Tom: Haha. This is terrible. I mean, there’s nothing particularly bad about it musically, but it sounds like someone took the backing of Agadoo, jazzed it up a bit, and then got Ranking Roger to do a bit of Jamaican sort-of-rap at the start like in mostly-forgotten mid-90s Pato Banton hit Bubblin’ Hot.
Also, as soon as you realise the lyrics are one giant sexual metaphor, the whole song makes sense:
“Oh, here I go, drip droppin’ way down low
You’re ’bout to miss
Winding to this
Don’t make me start without you”
Er, anyone under 12 probably shouldn’t read that last paragraph. Not that they’ll understand it anyway. Actually, let me rephrase: don’t let your parents read that last paragraph, it’ll just be awkward.
Tim: I hadn’t actually looked at the lyrics, and I’m a little disturbed. Not by them, but by you and your choice of lyrics to display the metaphor. You could have had
Body like a weapon that’ll make you go boom
Get like a drum I’ll make you go…boom
or, even more so,
You’re the only one and I’m all on my back
The only one I want on my back
— but no. You chose drip droppin’ way down low. Seriously, man, what’s the matter with you?
Tom: Because all the others are generic, all the others sound like the vague comments made in every other song. There’s no other explanation for that particular verse though – I even checked Urban Dictionary, and the only definition it gave was a visit from Aunt Flo, which frankly turns the song down an entirely different route.
Once you start looking, there’s even more evidence: her hand gesture at 1:51, for example. The only conclusion I can draw is this: Alexandra Burke’s “Start Without You” is the first truly mainstream song about female masturbation since “I Touch Myself”.
Tim: Also from the lyrics comes a massive annoyance that I hadn’t previously noticed, although it’s not just in this song because I’ve had it for quite some time: when the sod did ‘I’m going to’ become ‘Imma’? It’s the most ridiculous contraction since, well, ever. In fact, it’s not even a contraction when you compare it to ‘I’ll’. Utter crap.
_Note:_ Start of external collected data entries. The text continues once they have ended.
MoSeTe in P6₃mc, #186, ε_biax = -0.8% in the (0001) plane by PBEsol0 => theoretical VBM–CBM gap 1.68 eV
ordered Si₀.₅Ge₀.₅ in P-6m2, #187, +1.6% (0001) biaxial strain, out-of-plane dimension fixed by GW (G0W0 from PBE) => theoretical VBM–CBM gap 0.81 eV; vs measured: Si0.5Ge0.5 (alloy, amorphous): optical gap = 1.45 eV (film, hydrogenated a-Si,Ge:H, about 50 at.% Ge, glow discharge, Tauc plot)
ordered MoS₁.₅Se₀.₅ in P3m1, #156, -0.5% [11-20] uniaxial strain by HSE06@PBE => theoretical VBM–CBM gap 1.17 eV; vs measured: MoS1.5Se0.5 (alloy, P63/mmc): optical gap = 1.79 eV (1 layer, photoluminescence)
HfSnSe₄, nanosheet, +0.5% in-plane biaxial strain by GGA-PBEsol => theoretical VBM–CBM gap 0.00 eV
Pb₂BiNbO₆ in Amm2, #38 by HSE06@PBE => theoretical VBM–CBM gap 2.55 eV
ordered Sn₀.₅Ge₀.₅Te in R-3m, #166 by HSE06@PBE => theoretical VBM–CBM gap 0.48 eV
Ir₆TiSi₂ in P-6, #174, under 9 GPa by r²SCAN => theoretical VBM–CBM gap 0.00 eV
1T-SnSe2 in P-3m1, -2.25% uniaxial strain along [0001] by GW (G0W0 from PBE) => theoretical VBM–CBM gap 0.53 eV; vs measured: unstrained SnSe2 (P-3m1): band gap = 1.02 eV
ordered WS₁.₅Se₀.₅, nanosheet, uniaxially strained in-plane by +1%, normal to a shortest lattice vector, remaining dimensions unchanged by HSE => theoretical VBM–CBM gap 2.37 eV
MgCdAl₄O₈ in F-43m, #216, +3% (001) biaxial strain, out-of-plane dimension fixed by GGA-PBE => theoretical VBM–CBM gap 3.09 eV
HfSnO₄ in Cmmm, #65, -1.2% [100] uniaxial strain by GW (G0W0 from PBEsol) => theoretical VBM–CBM gap 4.07 eV
2H-WTe₂ by GW (G0W0 from LDA) => theoretical VBM–CBM gap 1.18 eV; vs measured: WTe2 (6-layer polytype, Pmn21): band gap = 0.03 eV (film, doped, 2 layers, 10 K, ARPES)
half-Heusler LiMgP by GGA-PBEsol => theoretical VBM–CBM gap 1.40 eV; vs measured: band gap = 2.3 eV (cubic MgAgAs type (C1b, half-Heusler), powder, 300 K, UV-Vis diffuse reflectance)
BaCaZr2O6 in P4/mmm by GGA-PBE => theoretical VBM–CBM gap 3.19 eV
Ba2Rh2N3F3 in Fmm2 by DFT-LDA => theoretical VBM–CBM gap 0.00 eV
InGaP2 in Cm, at 1.5 GPa by PBE+D3 => theoretical VBM–CBM gap 1.13 eV; vs measured: InGaP2 (phase not stated): band gap = 1.83 eV (p-type layer in tandem cell)
LiZnF₃ in Cmcm, #63 by HSE06@PBE => theoretical VBM–CBM gap 6.76 eV
Mo₃Pd in Pm-3m, #221 by GGA-PBE => theoretical VBM–CBM gap 0.00 eV
ZrSn₃O₈ in I-42m, #121 by WC => theoretical VBM–CBM gap 1.83 eV
InGa₂N₃ in Cm, #8 by GGA-PBEsol => theoretical VBM–CBM gap 0.73 eV
Nb₂O₅ in Cmmm, #65 by HSE06@PBE => theoretical VBM–CBM gap 3.40 eV; vs measured: Nb2O5 (phase not stated): band gap = 3.49 eV
γ-Ca2SiO4 in Pnma, +1% biaxial strain in the (100) plane by GGA-PBEsol => theoretical VBM–CBM gap 4.20 eV
cubic CsGeI₃ by HSE06@PBE (remark: doubtful: differences from other cells or methods may come from unequal k-meshes, smearings or other settings) => theoretical VBM–CBM gap 1.09 eV; vs measured: CsGeI3 (phase not stated): band gap = 1.6 eV (298 K, direct, p-type, approximate)
MgPbC2N4 in C2/m by HSE06@PBE => theoretical VBM–CBM gap 1.60 eV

I blame Kanye West.
Tom: I’m sorry, are you from the past? First, the Black Eyed Peas released a single called ‘Imma Be‘ in May last year – although the cover of that was a picture of a bee, so well done there. Imma is now so common that even I use it on occasion, and (like everyone else on the internet) I’m a middle-class white guy. I tend to use ‘immana’ more, but it’s steadily creeping in.
Tim: I know it’s been around for a while, but it’s one thing that really really gets me, because I just don’t see how it makes sense. Although I did feel incredibly old when writing it, so I’ll accept you have a point.
Tom: One final comment: is Laza Morgan the guy off Mysterious Girl? Because the opening sounds remarkably similar now I think about it.
Tim: Wikipedia tells me the Mysterious Girl guy was called Bubbler Ranx, so no, although we still have the sublime Ant & Seb to link Alexandra and that song.